28052

Stellar Mergers with HPX-Kokkos and SYCL: Methods of using an Asynchronous Many-Task Runtime System with SYCL

Gregor Daiß, Patrick Diehl, Hartmut Kaiser, Dirk Pflüger
University of Stuttgart
arXiv:2303.08058 [cs.DC], (4 Mar 2023)

@article{daiss2023stellar,

   title={Stellar Mergers with HPX-Kokkos and SYCL: Methods of using an Asynchronous Many-Task Runtime System with SYCL},

   author={Dai{ss}, Gregor and Diehl, Patrick and Kaiser, Hartmut and Pfl{"u}ger, Dirk},

   journal={arXiv preprint arXiv:2303.08058},

   year={2023}

}

Ranging from NVIDIA GPUs to AMD GPUs and Intel GPUs: Given the heterogeneity of available accelerator cards within current supercomputers, portability is a key aspect for modern HPC applications. In Octo-Tiger, we rely on Kokkos and its various execution spaces for portable compute kernels. In turn, we use HPX to coordinate kernel launches, CPU tasks, and communication. This combination allows us to have a fine interleaving between portable CPU/GPU computations and communication, enabling scalability on various supercomputers. However, for HPX and Kokkos to work together optimally, we need to be able to treat Kokkos kernels as HPX tasks. Otherwise, instead of integrating asynchronous Kokkos kernel launches into HPX’s task graph, we would have to actively wait for them with fence commands, which wastes CPU time better spent otherwise. Using an integration layer called HPX-Kokkos, treating Kokkos kernels as tasks already works for some Kokkos execution spaces (like the CUDA one), but not for others (like the SYCL one). In this work, we started making Octo-Tiger and HPX itself compatible with SYCL. To do so, we introduce numerous software changes, most notably an HPX-SYCL integration.
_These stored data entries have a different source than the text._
Relaxed structures: 4H SiC(11-20) on Cmc21 Ge2ON2(110)

1 cell of SiC(11-20) on 2 of Ge2ON2(110), with [1-100] along [1-10]; the film is strained by +2.7% and +1.5% in the plane and −0.7% along its normal. The learned potential PET-MAD placed the film on the substrate, for up to three pairs of terminations. DFT then relaxed up to 6 Å on each side of the interface, with the rest of the substrate held and the rest of the film rigid, and the same atoms of each slab alone.

The interface (48 C, 32 Ge, 32 N, 16 O and 48 Si atoms), relaxed in r2SCAN+rVV10:
176
Lattice="0 5.4668 0 -10.2182 0 0 0 0 50.4" pbc="T T F"
N -9.483 2.428 7.139
N -4.374 2.428 7.139
Ge -7.857 2.766 7.565
Ge -2.747 2.766 7.565
O -7.139 4.341 7.575
O -2.03 4.341 7.575
N -6.865 1.556 8.413
N -1.756 1.556 8.413
Ge -10.17 1.735 8.644
Ge -5.061 1.735 8.644
Ge -7.645 5.447 8.89
Ge -2.536 5.447 8.89
N -9.438 0.107 9.146
N -4.329 0.107 9.146
O -9.842 2.779 10.06
O -4.733 2.779 10.06
Ge -10.2 4.463 10.397
Ge -5.09 4.463 10.397
N -6.885 4.806 10.416
N -1.776 4.806 10.416
N -9.441 4.809 12.026
N -4.332 4.809 12.026
Ge -7.648 5.132 12.052
Ge -2.538 5.132 12.052
O -7.202 1.32 12.458
O -2.093 1.32 12.458
N -6.886 4.025 13.296
N -1.777 4.025 13.296
Ge -10.202 4.192 13.573
Ge -5.093 4.192 13.573
Ge -7.648 2.423 13.756
Ge -2.538 2.423 13.756
N -9.441 2.591 14.033
N -4.332 2.591 14.033
O -9.757 5.295 14.872
O -4.647 5.295 14.872
Ge -10.202 1.484 15.277
Ge -5.093 1.484 15.277
N -6.886 1.806 15.303
N -1.777 1.806 15.303
N -9.441 1.789 16.915
N -4.332 1.789 16.915
Ge -7.648 2.111 16.941
Ge -2.538 2.111 16.941
O -7.202 3.766 17.347
O -2.093 3.766 17.347
N -6.886 1.004 18.185
N -1.777 1.004 18.185
Ge -10.202 1.171 18.462
Ge -5.093 1.171 18.462
Ge -7.648 4.87 18.645
Ge -2.538 4.87 18.645
N -9.441 5.037 18.922
N -4.332 5.037 18.922
O -9.757 2.275 19.761
O -4.647 2.275 19.761
Ge -10.202 3.93 20.166
Ge -5.093 3.93 20.166
N -6.887 4.226 20.184
N -1.778 4.244 20.171
N -9.431 4.181 21.804
N -4.352 4.311 21.828
Ge -7.637 4.519 21.835
Ge -2.536 4.536 21.802
O -7.22 0.719 22.177
O -2.04 0.68 22.251
N -1.774 3.359 22.941
N -6.881 3.398 23.082
Ge -10.213 3.396 23.244
Ge -5.098 3.626 23.353
Ge -2.548 1.815 23.489
Ge -7.607 1.75 23.568
N -4.373 1.958 23.591
N -9.433 1.818 23.726
O -9.873 4.432 24.651
O -4.616 4.688 24.891
Ge -0.037 0.792 25.01
N -6.852 1.027 25.042
Ge -5.035 1.124 25.093
N -1.775 1.365 25.069
Si -7.488 0.241 26.529
C -4.279 2.136 26.548
Si -5.067 3.902 26.531
C -6.853 4.002 26.545
C -9.4 0.356 26.644
Si -2.341 2.217 26.55
C -1.736 3.921 26.578
Si -10.182 4.103 26.633
C -1.742 1.224 28.037
C -6.851 1.252 28.017
C -9.391 3.07 27.989
Si -7.472 3.072 27.984
C -4.293 4.885 27.97
Si -2.374 4.875 27.995
Si -4.952 1.22 28.076
Si -10.062 1.297 28.099
Si -4.955 3.977 29.549
C -9.414 0.335 29.584
Si -7.489 0.325 29.561
C -4.305 2.169 29.569
Si -2.383 2.17 29.567
Si -10.066 4 29.565
C -6.862 3.976 29.57
C -1.756 3.985 29.58
Si -10.054 1.246 31.106
C -1.747 1.248 31.096
C -6.855 1.251 31.093
Si -4.946 1.256 31.1
C -9.415 3.054 31.08
Si -7.492 3.063 31.089
C -4.309 4.913 31.077
Si -2.388 4.904 31.094
C -9.418 0.315 32.622
Si -7.498 0.326 32.622
C -4.31 2.185 32.623
Si -2.39 2.176 32.623
Si -10.052 3.975 32.622
C -6.856 3.984 32.623
Si -4.943 3.994 32.623
C -1.747 3.984 32.623
Si -10.052 1.242 34.149
C -6.856 1.251 34.15
Si -4.943 1.261 34.15
C -1.747 1.251 34.15
C -9.418 3.048 34.149
Si -7.498 3.059 34.149
Si -2.39 4.909 34.15
C -4.31 4.919 34.15
C -9.418 0.315 35.676
Si -7.498 0.326 35.676
C -4.31 2.185 35.677
Si -2.39 2.176 35.677
Si -10.052 3.975 35.676
C -6.856 3.984 35.677
Si -4.943 3.994 35.677
C -1.747 3.984 35.677
Si -10.052 1.242 37.203
C -6.856 1.251 37.204
Si -4.943 1.261 37.204
C -1.747 1.251 37.204
C -9.418 3.048 37.203
Si -7.498 3.059 37.203
C -4.31 4.919 37.204
Si -2.39 4.909 37.204
C -9.413 0.314 38.73
Si -7.494 0.326 38.732
C -4.306 2.188 38.731
Si -2.387 2.176 38.731
Si -10.048 3.973 38.727
C -6.853 3.986 38.728
Si -4.941 3.993 38.726
C -1.741 3.981 38.726
Si -10.051 1.246 40.239
Si -4.937 1.252 40.239
C -9.419 3.057 40.249
Si -7.5 3.055 40.234
C -4.305 4.908 40.246
Si -2.387 4.912 40.233
C -6.853 1.245 40.263
C -1.75 1.259 40.264
C -9.387 0.29 41.805
Si -7.487 0.314 41.842
C -4.278 2.21 41.804
Si -2.378 2.188 41.843
Si -10.039 3.981 41.817
C -6.829 4 41.807
Si -4.929 3.984 41.815
C -1.719 3.969 41.807
Si -7.595 2.831 43.026
Si -2.487 5.135 43.028
Si -5.053 1.08 43.052
Si -10.166 1.42 43.054
C -9.336 2.981 43.197
C -4.228 4.983 43.197
C -1.688 1.228 43.283
C -6.796 1.269 43.282

The strained slab of 4H SiC(11-20) alone (48 C and 48 Si atoms), relaxed in r2SCAN+rVV10:
96
Lattice="0 5.4668 0 -10.2182 0 0 0 0 30.24" pbc="T T F"
C -6.806 4.02 6.728
C -1.697 3.993 6.727
C -9.337 0.263 6.832
C -4.228 2.281 6.833
Si -5.059 3.854 6.938
Si -10.167 4.157 6.938
Si -7.593 0.131 6.99
Si -2.484 2.416 6.989
Si -10.045 1.264 8.212
C -6.837 1.289 8.227
Si -4.935 1.282 8.213
C -1.73 1.257 8.226
C -9.402 3.044 8.214
Si -7.496 3.075 8.169
Si -2.387 4.937 8.169
C -4.293 4.968 8.213
C -9.431 0.349 9.786
Si -7.511 0.344 9.783
C -4.322 2.197 9.787
Si -2.402 2.202 9.784
Si -10.069 4.006 9.779
C -6.874 3.995 9.762
Si -4.96 4.007 9.779
C -1.765 4.018 9.763
Si -10.063 1.262 11.303
C -6.867 1.275 11.302
Si -4.955 1.283 11.304
C -1.756 1.272 11.302
C -9.429 3.07 11.296
Si -7.508 3.085 11.293
C -4.319 4.942 11.296
Si -2.398 4.929 11.293
C -9.43 0.337 12.829
Si -7.51 0.348 12.829
C -4.322 2.208 12.83
Si -2.402 2.198 12.829
Si -10.064 3.998 12.829
C -6.868 4.007 12.829
Si -4.955 4.017 12.83
C -1.759 4.006 12.83
Si -10.064 1.264 14.356
C -6.868 1.274 14.357
Si -4.955 1.283 14.357
C -1.759 1.273 14.357
C -9.43 3.071 14.356
Si -7.51 3.082 14.356
C -4.322 4.941 14.357
Si -2.402 4.932 14.356
C -9.43 0.337 15.883
Si -7.51 0.348 15.883
C -4.322 2.208 15.884
Si -2.402 2.198 15.884
Si -10.064 3.998 15.883
C -6.868 4.007 15.884
Si -4.955 4.017 15.884
C -1.759 4.006 15.884
Si -10.064 1.264 17.41
C -6.868 1.274 17.411
Si -4.955 1.283 17.411
C -1.759 1.273 17.411
C -9.43 3.071 17.41
Si -7.51 3.082 17.41
C -4.322 4.941 17.411
Si -2.402 4.932 17.41
C -9.425 0.336 18.937
Si -7.506 0.348 18.939
C -4.318 2.21 18.938
Si -2.399 2.198 18.938
Si -10.06 3.996 18.934
C -6.865 4.008 18.935
Si -4.954 4.016 18.933
C -1.753 4.004 18.933
Si -10.063 1.269 20.446
Si -4.949 1.275 20.445
Si -7.512 3.077 20.441
Si -2.399 4.935 20.44
C -6.865 1.267 20.47
C -1.762 1.282 20.471
C -9.431 3.08 20.456
C -4.317 4.93 20.453
C -9.399 0.312 22.012
Si -7.499 0.337 22.048
C -4.29 2.233 22.011
Si -10.051 4.003 22.024
C -6.841 4.022 22.014
Si -4.941 4.006 22.021
C -1.731 3.991 22.014
Si -2.39 2.21 22.05
Si -7.606 2.854 23.232
Si -2.499 5.157 23.234
Si -5.066 1.102 23.259
Si -10.178 1.442 23.261
C -9.348 3.004 23.403
C -4.24 5.005 23.404
C -6.808 1.292 23.488
C -1.7 1.251 23.49
Relaxed surfaces of LuCa7Pd8 (Pm-3m)

Miller indices refer to the conventional cell with roughly a = 7.0 Å. A slab's termination, or an adsorbate's site, needn't be the most stable one. Unless it was free, the lattice is the bulk crystal's, which may come from another functional.

A (110) slab (21 Ca, 3 Lu and 24 Pd atoms), relaxed in r2SCAN with the first 16 atoms held:
48
Lattice="6.9894 0 0 0 9.8845 0 0 0 27.698" pbc="T T F"
Pd 1.675 4.942 12.562
Pd 5.314 4.942 12.562
Ca 0 2.471 12.665
Ca 3.495 2.471 12.665
Ca 0 7.413 12.665
Ca 3.495 7.413 12.665
Pd 1.675 0 12.767
Pd 5.314 0 12.767
Lu 0 0 15.136
Ca 3.495 0 15.136
Pd 1.675 2.369 15.136
Pd 5.314 2.369 15.136
Ca 0 4.942 15.136
Ca 3.495 4.942 15.136
Pd 1.675 7.516 15.136
Pd 5.314 7.516 15.136
Ca 0 2.279 7.563
Ca 0 7.606 7.563
Ca 3.495 2.624 7.658
Ca 3.495 7.26 7.658
Pd 1.986 0 7.964
Pd 5.004 0 7.964
Pd 1.496 4.942 7.972
Pd 5.493 4.942 7.972
Pd 1.648 2.552 10.05
Pd 5.341 2.552 10.05
Pd 1.648 7.332 10.05
Pd 5.341 7.332 10.05
Ca 0 0 10.202
Lu 0 4.942 10.229
Ca 3.495 4.942 10.194
Ca 3.495 0 10.312
Ca 0 2.481 17.548
Ca 0 7.404 17.548
Pd 1.656 0 17.605
Pd 5.334 0 17.605
Ca 3.495 2.463 17.624
Ca 3.495 7.421 17.624
Pd 1.78 4.942 17.811
Pd 5.209 4.942 17.811
Pd 1.611 2.596 19.89
Pd 5.378 2.596 19.89
Pd 1.611 7.288 19.89
Pd 5.378 7.288 19.89
Lu 0 4.942 19.954
Ca 3.495 0 20.125
Ca 0 0 20.164
Ca 3.495 4.942 20.338

A (211) slab (28 Ca, 4 Lu and 32 Pd atoms), relaxed in r2SCAN with the first 24 atoms held:
64
Lattice="9.8845 0 0 0 12.106 0 0 0 26.6536" pbc="T T F"
Pd 2.574 9.038 11.841
Pd 7.311 9.038 11.841
Ca 2.471 0 11.9
Ca 7.413 0 11.9
Ca 2.471 6.053 11.9
Ca 7.413 6.053 11.9
Pd 2.369 3.068 11.959
Pd 7.516 3.068 11.959
Pd 4.942 7.104 13.209
Pd 0 1.134 13.327
Lu 0 4.035 13.327
Ca 4.942 4.035 13.327
Pd 0 6.936 13.327
Ca 0 10.088 13.327
Ca 4.942 10.088 13.327
Pd 4.942 0.967 13.445
Pd 2.369 5.002 14.694
Pd 7.516 5.002 14.694
Ca 2.471 2.018 14.754
Ca 7.413 2.018 14.754
Ca 2.471 8.071 14.754
Ca 7.413 8.071 14.754
Pd 2.574 11.139 14.813
Pd 7.311 11.139 14.813
Ca 0 6.605 7.628
Lu 0 0.473 7.781
Pd 0 3.356 8.044
Pd 0 9.732 7.979
Pd 4.942 6.402 8.44
Ca 2.617 4.226 8.869
Ca 7.267 4.226 8.869
Ca 2.645 10.239 8.859
Ca 7.239 10.239 8.859
Pd 2.197 1.159 9.186
Pd 7.687 1.159 9.186
Pd 2.43 7.258 9.233
Pd 7.454 7.258 9.233
Ca 4.942 1.802 10.319
Pd 0 5.225 10.338
Pd 0 11.348 10.284
Lu 4.942 7.978 10.526
Ca 0 2.25 10.606
Pd 4.942 4.84 10.624
Ca 0 8.278 10.563
Pd 4.942 10.837 10.598
Pd 0 3.282 15.962
Ca 4.942 5.797 16.018
Pd 0 9.297 16.029
Lu 4.942 11.862 16.086
Ca 0 0.252 16.339
Pd 4.942 8.893 16.303
Ca 0 6.287 16.385
Pd 4.942 2.63 16.508
Pd 2.778 0.787 17.404
Pd 7.106 0.787 17.404
Pd 2.712 6.872 17.381
Pd 7.172 6.872 17.381
Ca 2.411 3.835 17.647
Ca 7.473 3.835 17.647
Ca 2.305 9.894 17.731
Ca 7.58 9.894 17.731
Pd 4.942 10.58 18.556
Ca 4.942 7.65 18.997
Ca 4.942 1.196 19.236

A (111) slab (21 Ca, 3 Lu and 24 Pd atoms), relaxed in r2SCAN with the first 20 atoms held:
48
Lattice="9.8845 0 0 4.9422 8.5602 0 0 0 27.1787" pbc="T T F"
Pd 2.369 1.368 11.488
Pd 7.516 1.368 11.488
Pd 4.942 5.825 11.488
Pd 9.884 5.707 11.655
Ca 4.942 2.853 12.539
Ca 9.884 2.853 12.539
Ca 7.413 7.134 12.539
Ca 12.356 7.134 12.539
Pd 0 0 13.422
Pd 7.516 4.339 13.589
Pd 12.253 4.339 13.589
Pd 9.884 8.442 13.589
Ca 2.471 1.427 14.556
Ca 7.413 1.427 14.556
Ca 4.942 5.707 14.556
Lu 9.884 5.707 14.556
Pd 9.884 2.972 15.523
Pd 7.516 7.074 15.523
Pd 12.253 7.074 15.523
Pd 4.942 2.853 15.691
Pd 0 0 7.987
Ca 2.462 1.421 8.406
Ca 7.422 1.421 8.406
Ca 4.942 5.717 8.406
Ca 9.884 5.707 8.593
Pd 9.884 2.719 9.56
Pd 4.942 2.853 9.605
Pd 7.297 7.201 9.56
Pd 12.472 7.201 9.56
Lu 0 0 10.602
Ca 7.415 4.281 10.586
Ca 12.354 4.281 10.586
Ca 9.884 8.558 10.586
Ca 7.416 4.282 16.511
Ca 12.353 4.282 16.511
Ca 9.884 8.557 16.511
Ca 0 0 16.592
Pd 9.884 5.707 17.399
Pd 2.544 1.469 17.705
Pd 7.34 1.469 17.705
Pd 4.942 5.622 17.705
Lu 4.942 2.853 18.561
Ca 9.884 2.98 18.74
Ca 7.523 7.07 18.74
Ca 12.246 7.07 18.74
Pd 4.942 0.258 19.212
Pd 2.695 4.151 19.212
Pd 7.19 4.151 19.212

A (221) slab (35 Ca, 5 Lu and 40 Pd atoms), relaxed in r2SCAN with the first 28 atoms held:
80
Lattice="9.8845 0 0 4.9422 14.8267 0 0 0 26.7924" pbc="T T F"
Ca 0 0 11.673
Ca 4.942 0 11.673
Ca 2.471 7.413 11.673
Ca 7.413 7.413 11.673
Pd 4.942 9.163 12.183
Pd 2.369 1.716 12.28
Pd 7.516 1.716 12.28
Pd 9.884 9.095 12.376
Ca 4.942 3.295 12.838
Lu 9.884 3.295 12.838
Ca 7.413 10.708 12.838
Ca 12.356 10.708 12.838
Pd 4.942 12.321 13.3
Pd 2.369 4.874 13.396
Pd 7.516 4.874 13.396
Pd 9.884 12.253 13.493
Ca 4.942 6.59 14.003
Ca 9.884 6.59 14.003
Ca 7.413 14.003 14.003
Ca 12.356 14.003 14.003
Pd 9.884 0.926 14.513
Pd 7.516 8.305 14.609
Pd 12.253 8.305 14.609
Pd 4.942 0.858 14.706
Ca 2.471 2.471 15.168
Ca 7.413 2.471 15.168
Ca 4.942 9.884 15.168
Lu 9.884 9.884 15.168
Pd 2.679 3.567 7.918
Pd 7.205 3.567 7.918
Pd 4.942 11.007 8.013
Ca 9.884 4.697 8.11
Ca 7.504 12.178 8.111
Ca 12.265 12.178 8.111
Lu 4.942 4.864 8.339
Pd 2.549 6.362 8.906
Pd 7.336 6.362 8.906
Pd 4.942 13.709 8.946
Ca 4.942 8.323 9.023
Pd 9.884 13.912 9.009
Ca 2.379 0.884 9.111
Ca 7.505 0.884 9.111
Ca 9.884 8.231 9.243
Pd 4.942 2.416 9.683
Pd 7.303 9.926 9.979
Pd 12.466 9.926 9.979
Pd 9.884 2.518 10.144
Ca 2.504 4.09 10.623
Ca 7.381 4.09 10.623
Lu 4.942 11.541 10.608
Ca 9.884 11.51 10.629
Pd 4.942 5.895 10.931
Pd 7.352 13.162 10.897
Pd 12.417 13.162 10.897
Pd 9.884 5.684 11.046
Pd 9.884 4.019 15.738
Pd 4.942 4.031 15.929
Pd 7.478 11.37 15.885
Pd 12.291 11.37 15.885
Ca 2.464 5.762 16.212
Ca 7.42 5.762 16.212
Ca 4.942 13.211 16.198
Ca 9.884 13.17 16.228
Pd 4.942 7.393 16.824
Pd 9.884 7.541 16.807
Pd 2.59 0.111 16.952
Pd 7.294 0.111 16.952
Lu 4.942 1.652 17.54
Ca 9.884 1.585 17.644
Ca 7.381 8.986 17.7
Ca 12.388 8.986 17.7
Pd 9.884 10.735 17.777
Pd 4.942 10.895 17.845
Pd 2.58 3.346 17.877
Pd 7.304 3.346 17.877
Ca 9.884 5.065 18.537
Ca 4.942 5.07 18.653
Ca 7.467 12.53 18.666
Ca 12.302 12.53 18.666
Pd 9.884 14.11 18.817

This integration allows us to treat SYCL events as HPX tasks, which in turn allows us to better integrate Kokkos by extending the support of HPX-Kokkos to also fully support Kokkos’ SYCL execution space. We show two ways to implement this HPX-SYCL integration and test them using Octo-Tiger and its Kokkos kernels, on both an NVIDIA A100 and an AMD MI100. We find modest, yet noticeable, speedups by enabling this integration, even when just running simple single-node scenarios with Octo-Tiger where communication and CPU utilization are not yet an issue.